These are instructions on how to get up and running with a new Pylons project.

Install

You'll need to install virtualenv. If you're using Fedora, it's in the 'python-virtualenv' package.

You'll need to install git. In Fedora, the package is simply 'git'.

You'll need PostgreSQL, as well as the -devel packages, so you can build psycopg2 later. That's the postgresql-devel and postgresql-server packages in Fedora.

Run the following command in Fedora to get all of those packages:

$ su -c "yum -y install python-virtualenv git postgresql-devel postgresql-server"

Setup Project Directory

Next you'll need to setup your project directory. Do that using virtualenv.

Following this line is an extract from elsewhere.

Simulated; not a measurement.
{"formula": "Cu2In2Se3S", "space_group": "C2", "property": "point defect", "of": {"defect": "interstitial H"}, "method": {"name": "r²SCAN supercell at one k-point, searched from several starting structures in PBEsol, corrected for its size, and set against HSE06's band edges", "program": "VASP 6.6.1, with our DFT code for the band edges and the permittivity, and pydefect 0.10.1 for the correction", "known_error": "Hydrogen's levels were 0.07 eV from measured ones on average in eight semiconductors; formation energies were 0.5 eV off for Schottky and Frenkel pairs, nearly all in halides, and a like calculation of neutral oxygen vacancies was 0.8 eV off."}, "notes": ["H₂ is taken as no richer than at 1000 K and 1 bar, and all else is at 0 K. Steam and hydrogen's other gaseous compounds are counted only as solids at 0 K, so in a crystal that hydrogen reduces easily the true formation energy is higher.", "The remaining notes are on the crystal's structure and ground state.", "r²SCAN puts Cu's and Ag's filled d levels too high, so such a compound's gap is typically 0.6 to 1.1 eV too narrow, and can close."], "caution": "Some of these results are doubtful; see the notes after them.", "structure": {"cell": {"a": 12.878, "b": 5.727, "c": 5.736, "beta": 116.42}, "sites": [["Cu", "4c", 0.118, 0, 0.8516], ["In", "4c", 0.1237, 0.4808, 0.3776], ["Se", "2a", 0, 0.7674, 0], ["Se", "4c", 0.2502, 0.2362, 0.2175], ["S", "2b", 0, 0.215, 0.5]], "relaxed_in": "r²SCAN", "starting_structure": "a calculated one, made by putting other elements into a structure from the Materials Project or the Crystallography Open Database and relaxing it with the learned potential PET-OMat"}, "values": {"host_band_gap_eV": 0.88, "stable_charges": [1, 0], "transition_levels": [{"charges": "+1/0", "above_valence_band_eV": 0.87, "below_conduction_band_eV": 0.01, "kind": "shallow donor"}], "formation_energy_with_fermi_level_at_valence_band_top_eV": {"+1": 0.95, "0": 1.83, "-1": 2.89}, "formation_energy_with_fermi_level_in_mid_gap_eV": 1.39, "growth_for_these_energies": {"favours_the_defect": "most", "chemical_potentials_from_elements_at_0_K_eV": {"H": -0.71}, "in_equilibrium_with": ["H₂ gas at 1000 K and 1 bar"]}}, "ground_state": {"method": "r²SCAN", "program": "our DFT code", "energy_above_hull_meV_per_atom": 2, "magnetic_order": "none"}, "notes_on_the_results": {"notes": ["Charges from +1 to −1 were calculated, in a supercell of 48 atoms whose images lie 10.7 Å apart. There, at one mean-value k-point, away from Γ, VASP relaxed twelve defect structures with PBEsol, and then, with r²SCAN, the best at each charge that the defect held. A relaxation stops, often at its first step in the second functional, once it is predicted to gain under 4 meV more in the first or 8 meV in the second, and that gain is counted. One that runs out of steps may have up to 50 meV left. The size correction (after Kumagai and Oba) uses a static permittivity of 12.3 to 13.2 by axis, from our DFT code's perturbation theory with r²SCAN. That functional gives this crystal a direct gap of only 0.15 eV, so the permittivity is a rough one, from a coarse k-mesh that avoids the points of high symmetry.", "Aligned by the mean electrostatic potential, HSE06's valence-band top lies 0.60 eV below r²SCAN's, and its conduction-band bottom 0.13 eV above r²SCAN's, whose gap is 0.15 eV with the supercell's settings. Unless it is said below, a deep level stays put while those edges move, so its depth changes by that edge's shift.", "The level (+1/0) is shallow: no deeper state of its electron was found by a search that began in PBEsol, and a hydrogen-like model with a calculated band mass of 0.084 free-electron masses binds it by under 0.01 eV. No negative state was found to be stable in the gap (though the crossing (+1/−1) lies only 0.09 eV inside the conduction band).", "At a charge of +1, it has 1 S at 1.40 Å, and one Cu atom has moved 0.8 Å away from it.", "At a charge of −1 it or the atoms near it can rearrange, but the best such structure that was found misses being stable by 0.19 eV where it comes nearest: it has 2 In at 1.96 Å.", "Only its likeliest places were calculated, so a lower one may have been missed. With so narrow a gap in r²SCAN the bands are far from parabolic, so the band mass is rough, and so is a shallow level's depth. Only the nearest neighbours are listed, so longer bonds may be left out."]}, "run_times": {"this_property": ["Our DFT code, r²SCAN single point (8 atoms, 48 k-points): 13 s on 4 vCPUs (AMD EPYC).", "Our DFT code, HSE06 single point, 2 runs (8 atoms, 75 k-points): 71 s to 1.7 min each on 16 vCPUs (AMD EPYC).", "Our DFT code, HSE06 single point with band energies (8 atoms, 75 k-points, bands at 5 k-points): 98 s on 16 vCPUs (AMD EPYC).", "Our DFT code, r²SCAN single point with band energies (8 atoms, 5×5×5 k-mesh, bands at 4 k-points): 17 s on 4 vCPUs (AMD EPYC).", "Our DFT code, r²SCAN DFPT permittivity and Born charges with their ground state (8 atoms, 50 k-points): 2.9 min on 16 vCPUs (AMD EPYC).", "Our DFT code, r²SCAN DFPT Γ-point phonons with their ground state (8 atoms, 50 k-points): 15 min on 16 vCPUs (AMD EPYC).", "pydefect, finite-size charge corrections, 12 runs: 2 to 3 s each on 4 vCPUs, summing to 26 s.", "Its runs, timed or not, include those on the perfect crystal, and any on an element, but not those behind its hull of competing phases."]}}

$ virtualenv --no-site-packages ~/Projects/tmp

This will setup a new virtualenv in that directory. You'll need to activate the environment with the following commands.

$ cd ~/Projects/tmp
$ . bin/activate

Initialize Git

Initialize git for the project.

$ cd ~/Projects/tmp
$ git init

You want a good .gitignore package.

$ cat >> .gitignore
*.pyc
*.pyo
*.swp
*.swo
<CTRL-d> to end
$ git add .gitignore

You'll want to add in the initial setup.

$ git add *
$ git commit -m "Initial setup"

That's it.

Add software with easy_install

You can now add the software you need.

$ easy_install Pylons SQLAlchemy psycopg2

Add these to git as well.

$ git add lib/
$ git commit -m "Added Pylons, SQLAlchemy and psycopg2"

Setup your package

Now it's time to setup your package. When I do this, I just reuse the same directory as the virtualenv. I find it's a bit easier.

 $ paster create -t pylons -o  ~/Projects/ tmp

Be sure to say "True" when you are asked about adding SQLAlchemy support.

Add in the files created to git.

$ git add *
$ git commit -m "Created project."

Create PostgreSQL Database

Now you'll need a PostgreSQL database.

If you haven't already, init PostgreSQL.

$ su -c "service postgresql init"

Then start it:

$ su -c "service postgresql start"

If you want it to start whenever you reboot:

$ su -c "chkconfig postgresql on"

You need to create a user account for yourself.

$ su -c "su -c createuser postgres"

You'll want to user your username as the role to add for simplicity. Give yourself permission to create more databases as well.

Now create your database.

$ createdb tmp-dev

The connection string in your development.ini file is going to look like:

sqlalchemy.url = postgres:///tmp-dev

(Don't forget to commit that to git.)

Since you'll be running as yourself, check that you can access the database:

$ psql tmp-dev

If you can't get in, you'll have to figure out why and fix it. It's likely you messed with the default configuration of PostgreSQL.

After you specify your tables in tmp/model/__init__.py, you can create them with:

$ paster setup-app development.ini

What you Have

The bin/, lib/, and include/ directories are setup by virtualenv. These contain the necessary stuff to get Python working with the modules you installed with easy_install. Feel free to mess with stuff if you really need to. I try to allow easy_install to manage everything.

The data/, <project>/, <project>.egg-info/ and docs/ directories contain the stuff you are building. You'll make the most changes to <project>/ directory.

When you get ready to deploy to production, you can use easy_install in your production environment to install your application code. Or you can use git to copy exactly what you have over.